Friday, May 31, 2013

Accumulated Wealth Is Different from Produced Wealth

Our society was great when it lived by this truth: One who uses his or her hands to build a useful product or provide a useful service is producing wealth.

If I buy low and sell high, I am not producing wealth. I am accumulating cash, which is not wealth, but merely a symbol of wealth.

True wealth is useful. If I have a phone that provides me the ability to communicate over great distances, I possess wealth. With it, I can talk with my brother in Southern California.

A one dollar bill will not help me communicate with my brother. If I accumulate enough dollar bills, I can purchase a phone and communicate with him. A million dollars will not perform the technological miracles necessary to do so. I can hold a million dollar bill (if such a thing exists) all day to my ear, and I will not be connected with my brother.

A Swiss bank account is just as useless.

I must surrender a number of dollars in order to obtain a phone. Then I can talk with my brother.

The phone is an object of real wealth. The money necessary to obtain it is merely symbolic of wealth.

To clarify, if I am able to use my hands to produce something useful, I am indeed a wealthy man. I can assemble and use that item, or I can sell it, or I can direct my skills and work for someone who produces items of many sorts, and in that way, accumulate dollars and buy a phone. I am truly wealthy, because I can produce wealth and surrender symbols of my own work, to obtain objects of wealth.

If, on the other hand, I am not truly wealthy, but merely "cash rich," I can purchase a hundred shares of stock today at ten dollars and sell them tomorrow for fifteen dollars, accumulating enough dollar bills to buy a dandy phone. But I don't have to do anything, other than say, "Buy!" and "Sell!"
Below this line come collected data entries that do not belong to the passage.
Calculated properties

CeSiZn in P6̄m2 by DFT (r2SCAN) => ρλ along the worst axis 24.5 ×10⁻¹⁶ Ω m²
TiMn2GaC2 in P63/mmc by DFT (r2SCAN) => ρλ along the worst axis 55.3 ×10⁻¹⁶ Ω m²
Ag₅Au₃ in Cmmm by DFT (r2SCAN) => ρλ along the worst axis 10.6 ×10⁻¹⁶ Ω m²
La10Sn3Ge3 in P-62m by DFT (r2SCAN) => ρλ along the worst axis 50.2 ×10⁻¹⁶ Ω m², transport spin polarization Pt 15 %
InPd₂Sm₂ in P4/mbm by DFT (r2SCAN) => ρλ along the worst axis 20.2 ×10⁻¹⁶ Ω m²
La₃Zn₂ in I4/mmm by DFT (r2SCAN) => ρλ along the worst axis 39.2 ×10⁻¹⁶ Ω m², transport spin polarization Pt 23 %
HfZn₂ in P6̄2m by DFT (r2SCAN) => ρλ along the worst axis 84.6 ×10⁻¹⁶ Ω m²
Ca8Pd2Sb in C2/m by DFT (r2SCAN) => ρλ along the worst axis 37.4 ×10⁻¹⁶ Ω m²
B₂Ta₂Ti in P4/mbm by DFT (r2SCAN) => ρλ along the worst axis 11.7 ×10⁻¹⁶ Ω m²
As₄Hf₂Ni₄Ti in Pm by DFT (r2SCAN) => ρλ along the worst axis 136 ×10⁻¹⁶ Ω m²
AuBaInSn₂ in Imm2 by DFT (r2SCAN) => ρλ along the worst axis 31.4 ×10⁻¹⁶ Ω m²
Co₃PdSb₁₂ in R3̄ by DFT (r2SCAN) => ρλ along the worst axis 60.0 ×10⁻¹⁶ Ω m², transport spin polarization Pt 73 %
YSc2MgGa4 in R-3m by DFT (r2SCAN) => ρλ along the worst axis 16.3 ×10⁻¹⁶ Ω m²
Al₄Ni₅Zn in P4/mmm by DFT (r2SCAN) => ρλ along the worst axis 9.35 ×10⁻¹⁶ Ω m²
Ir3Zn22 in C2/m by DFT (r2SCAN) => ρλ along the worst axis 20.3 ×10⁻¹⁶ Ω m²
Ag₂Ca₈Rh in C2/m by DFT (r2SCAN) => ρλ along the worst axis 24.6 ×10⁻¹⁶ Ω m²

* Rh₄Zn₃Bi (space group #139): DFT (r2SCAN) volume 14.6 Å³ per atom
* ordered InAs₀.₅Sb₀.₅ (space group #31): hybrid DFT (HSE06) (remark: doubtful: it includes the strain energy of another functional's geometry) energy relative to the Pmc21 order 4.173 meV/atom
Calculations on an Al2MgLa2O7(1 1 1) slab in No. 113 with r2SCAN yield a γ_surf of 1.31 J m⁻².

Calculations on an AlOsTcNb(3 1 1) slab in No. 216 with r2SCAN yield a γ_surf of 2.97 J m⁻².

Calculations on the (010) surface of GaAl3Te6 in Pm with r2SCAN+rVV10 yield a γ_surf of 0.50 J m⁻².

With r2SCAN, we obtain for a ThLi8O6(0001) slab in No. 148 a γ_surf of 0.69 J m⁻².

With r2SCAN+D4, we obtain for a 1T-IrTe2(0001) slab a γ_surf of 0.39 J m⁻².

With r2SCAN, we obtain for an AlGa2Ni2(11-20) slab in No. 164 (non-spin-polarized) a γ_surf of 1.59 J m⁻².

Calculations on a Li5SbTe(2 0 1) slab in No. 123 with r2SCAN+rVV10 yield a γ_surf of 0.54 J m⁻².

Calculations on an Al3Be2Zn2Li3S10(3 1 0) slab in No. 33 with r2SCAN yield a γ_surf of 0.53 J m⁻².

Calculations on the (100) surface of TiNbCuZnGa4 in P4/mmm with r2SCAN yield a γ_surf of 1.62 J m⁻².

Calculations on a BaB2C5(1 0 0) slab in No. 38 with r2SCAN+rVV10 yield a γ_surf of 0.83 J m⁻².

With r2SCAN, we obtain for a Co16Nb15TiGe12Si4(1 0 0) slab in No. 217 (non-spin-polarized) a γ_surf of 2.64 J m⁻².

With r2SCAN, we obtain for a Si2ON2(1 1 0) slab in No. 46 a γ_surf of 2.26 J m⁻².

With r2SCAN, we obtain for the (010) surface of ZnBeSe2 in Pna21 a γ_surf of 0.42 J m⁻².

With r2SCAN, we obtain for a VSrTeO6(10-10) slab in No. 149 (remark: may be polar) a γ_surf of 0.51 J m⁻².

With r2SCAN, we obtain for the (203) surface of Ti2GaAl in P4/mmm a γ_surf of 1.90 J m⁻².

Calculations on a Cd8CuAg15Ge8Se32(0 0 1) slab in No. 81 with r2SCAN (remark: may be polar) yield a γ_surf of 0.72 J m⁻².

Crystal & Case & Theory & Remark & Result \\
\hline
a-InGaO (In:Ga = 1:1) & In atom (bonded to 6 O at 2.07 to 2.65 Å), defect-free, quenched sample 1 & r²SCAN with semicore states & such values missed their lab check, which had only other elements; a learned potential made the glass & ¹¹⁵In NMR quadrupolar coupling parameter C_Q 247 MHz \\
a-InGaZnO (In:Ga:Zn = 4:2:3) & In atom (bonded to 6 O at 2.08 to 2.24 Å), defect-free, quenched sample 5 & LAK on r²SCAN geometries & such values missed their lab check, which had only other elements; a learned potential made the glass & ¹¹⁵In NMR quadrupolar coupling parameter C_Q -229 MHz \\
a-InGaZnO (In:Ga:Zn = 2:1:1) & In atom (bonded to 5 O; to 6 O without the defect; 3.41 Å from the defect) at an O vacancy holding one H (charge -1; as H on metal; the missing O was bonded to 2 In and 1 Ga; nearest metals In at 1.9 Å, Ga at 2.1 Å, In at 2.3 Å, Zn at 2.7 Å and Zn at 3.2 Å) & LAK on r²SCAN geometries & such values missed their lab check, which had only other elements; a learned potential made the glass; it may ionize in a larger cell; metals trap two of the electrons, and in HSE06 such forms are almost never as stable as charge +1 & ¹¹⁵In NMR quadrupolar coupling parameter C_Q -266 MHz \\
a-InGaZnO (In:Ga:Zn = 2:2:1) & In atom (bonded to 6 O at 2.07 to 2.34 Å), defect-free, quenched sample 1 & DFT (r2SCAN) & such values missed their lab check, which had only other elements; a learned potential made the glass; the sign means little, as η is near 1 & ¹¹⁵In NMR quadrupolar coupling parameter C_Q -161 MHz; asymmetry parameter of the nuclear quadrupole interaction 0.92 \\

One who does so is not producing wealth, but draining it.

If I make my living by draining wealth through a financial institution designed for such purposes, I am not a wealthy man. I do nothing to add to my community. I contribute some of my cash to my favorite charities, but they are not getting new wealth. They are merely receiving something I've drained from some other part of the establishment. I am only redistributing wealth (and I am one of the world's greatest hypocrites when I complain about governments that do the same). I may not even have wealth-producing skills. I might not be able to do anything useful; in fact, I might think it beneath my dignity to "serve" others by providing them a useful thing or service. But I don't need to produce wealth, because I possess knowledge and have access to opportunities to legally drain dollars, the symbols of wealth, from the system.

We grant respect to those who know how to drain wealth. Some who do incredible amounts of work and get paid very little are the greatest heroes of our so-called "free" enterprise system. But they are often derided. Others, who do nothing for themselves, but hire people to hire other people to keep an eye on those who buy and sell for them, and hire still others to keep an eye on those who keep an eye on them, in order to make sure they all continue to drain wealth from the system, are the worst villains. Their brand of wealth distribution causes many injustices and many inequities.

When the "free" market runs wild, it produces little and destroys much. Both political parties know and understand all these facts. Neither one is standing up to the realities. Until we tame this wild thing, it will continue to erode this once great society.